1.24.2007

the apology

7 miles this am. Was cold and frosty and hence not that fun. Or at least not for awhile. Ran up Stark and circled the mt tabor reservoir. The neighborhoods i looked down on were covered with fog that the rising sun backlit with an orangey-pink that looked nice and (nearly) made it all worth it.

went home and got Maxwell and gave him his walk. As we crossed into the park, a nearby dog began to lunge toward us, only to be called back by his owner's voice.

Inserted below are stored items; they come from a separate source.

DFT results

crystal, space group, system, method, remark, result
praseodymium bismuth oxide Pr2BiO2, No. 139, "(100) surface plane, 5.9 Å thick film", PBEsol, doubtful, mean density of states in a window of roughly ±0.2 eV centred on E_F 2.507 states/eV per atom
Au6Ag2In intermetallic, No. 12, "(100) surface plane, 8.7 Å thick film", LDA, -, mean density of states in a window of roughly ±0.2 eV centred on E_F 0.289 states/eV per atom
titanium platinum silicide TiPtSi2, No. 31, -, HSE06, -, mean density of states in a window of roughly ±0.2 eV centred on E_F 0.284 states/eV per atom
TaSn intermetallic, No. 198, -, PBEsol, -, mean density of states in a window of roughly ±0.2 eV centred on E_F 0.370 states/eV per atom
V2W5 intermetallic, No. 12, "(001) surface plane, 20.6 Å thick film", r²SCAN+SOC, -, mean density of states in a window of roughly ±0.2 eV centred on E_F 0.570 states/eV per atom
Ni3InAl2, -, "(110) film, about 8 Å thick (on the ordered crystal's own axes), with Mg for the outermost Al", HSE06, -, mean density of states in a window of roughly ±0.2 eV centred on E_F 0.327 states/eV per atom
(001) delta-chromium surface, -, 6.2 Å thick film, LDA, -, mean density of states in a window of roughly ±0.2 eV centred on E_F 1.227 states/eV per atom
Ni2AuZn, I-4m2, "(100) surface, 7.5 Å film", PBEsol, -, mean density of states in a window of roughly ±0.2 eV centred on E_F 1.254 states/eV per atom
AgSn4 intermetallic, No. 125, "(101) surface plane, 6.6 Å thick film", PBEsol, doubtful, mean density of states in a window of roughly ±0.2 eV centred on E_F 0.384 states/eV per atom
Au3In2Sn intermetallic, No. 11, "(010) surface plane, 7.7 Å thick film", r²SCAN, doubtful, mean density of states in a window of roughly ±0.2 eV centred on E_F 0.390 states/eV per atom
hafnium titanium carbide HfTi2C2, No. 166, -, PBEsol, -, mean density of states in a window of roughly ±0.2 eV centred on E_F 0.536 states/eV per atom; G_H 68.73 GPa; VRH Young's modulus 180.2 GPa; C11 396.8 GPa; C12 78.48 GPa; C13 56.21 GPa
Zn2InAl2 intermetallic, -, "(100) slab, thickness t ≈ 10 Å (ordered-cell indices), Tl substitution at the outermost In sites", r²SCAN, -, mean density of states in a window of roughly ±0.2 eV centred on E_F 0.378 states/eV per atom
Ge1 Mn1 Se4, No. 10, "freestanding sheet, layer number N = 1", rVV10, -, mean density of states in a window of roughly ±0.2 eV centred on E_F 0.272 states/eV per atom; spin polarization near E_F -22.21 %; maximum spin magnetic moment on a single atom 2.766 μB
Pt2Cu, -, "(0001) film, about 13 Å thick, with Pd for the outermost Pt", HSE12, doubtful, mean density of states in a window of roughly ±0.2 eV centred on E_F 0.527 states/eV per atom
Mg4CuZn, I422, "(100) surface, 6.5 Å film", r²SCAN, doubtful, mean density of states in a window of roughly ±0.2 eV centred on E_F 0.401 states/eV per atom
Sc4RhInGa2, R-3m, "(11-20) surface, 11.8 Å film", optPBE-vdW, -, mean density of states in a window of roughly ±0.2 eV centred on E_F 0.667 states/eV per atom
CoNi, C2/m, "(001) surface, 15.1 Å film", mBEEF, -, mean density of states in a window of roughly ±0.2 eV centred on E_F 0.870 states/eV per atom; spin polarization near E_F -67.31 %; maximum spin magnetic moment on a single atom 1.901 μB
(100) ordered TiTa0.5Nb1.5 surface, No. 2, 10.4 Å thick film, HSE06, -, mean density of states in a window of roughly ±0.2 eV centred on E_F 0.914 states/eV per atom
RhCo2Ni intermetallic, No. 139, -, r²SCAN, -, mean density of states in a window of roughly ±0.2 eV centred on E_F 0.790 states/eV per atom; average band velocity magnitude at E_F 3.504 10⁵ m/s; spin polarization near E_F -62.23 %; maximum spin magnetic moment on a single atom 2.097 μB
Ni5Al intermetallic, -, "(010) slab, approximately 11 Å thick, {110} in cubic notation, with cobalt replacing the outermost nickel", HSE06, -, mean density of states in a window of roughly ±0.2 eV centred on E_F 0.284 states/eV per atom; spin polarization near E_F -28.26 %; maximum spin magnetic moment on a single atom 2.004 μB
platinum boride Pt4B, No. 166, "(0001) surface plane, 21.0 Å thick film", r²SCAN, -, mean density of states in a window of roughly ±0.2 eV centred on E_F 0.660 states/eV per atom
V2MoMn intermetallic, No. 216, "(110) surface plane, 10.4 Å thick film", HSE06, -, mean density of states in a window of roughly ±0.2 eV centred on E_F 0.613 states/eV per atom
HfZrMoZn, P4mm, -, PBEsol, -, mean density of states in a window of roughly ±0.2 eV centred on E_F 0.861 states/eV per atom; average band velocity magnitude at E_F 3.773 10⁵ m/s; G_H 44.98 GPa; VRH Young's modulus 121.2 GPa; C11 210.9 GPa; C12 118.5 GPa
TiNb2Ru3 intermetallic, No. 164, "(10-10) surface plane, 3.8 Å thick film", r²SCAN, doubtful, mean density of states in a window of roughly ±0.2 eV centred on E_F 0.838 states/eV per atom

The owner muttered something to me about the importance of dogs being on leash and that, some months earlier her dog – Magic – had got entangled with a dog that looked similar to mine. The owner had apparently gotten wrapped up in his dog’s leash and fell.
- that was me, i said
- oh my god, she said

so yes, here she was: the woman whose off-leash dog crashed into me and Maxwell in the rain last May, knocking me to the ground and subsequently breaking my arm. She was apologetic and displayed appropriate contrition, which deepened when she learned a broken limb was involved.

For months I’ve been telling the story of The Woman Whose Dog Broke My Arm And Then Didn’t Even Stop To See If I Was Okay but now I suppose with this denouement the story will change, or at least become a bit textured. Hearing it from her side shed a tiny bit of light on how it went down, and why she didn’t stop – not because (as I am fond of telling people) she was a horrible person with a black suppurating void where her humanity should have been, but rather because she was embarrassed for letting her dog off the leash in the first place.

We talked for a bit and she was nice enough and her dog was well-behaved and friendly. It felt semi-historic (as relates to my life, not World History, that is), a moment of closure and completion that you’d only really get in a city like Portland.

I suppose I need to let all that anger go now. Onward.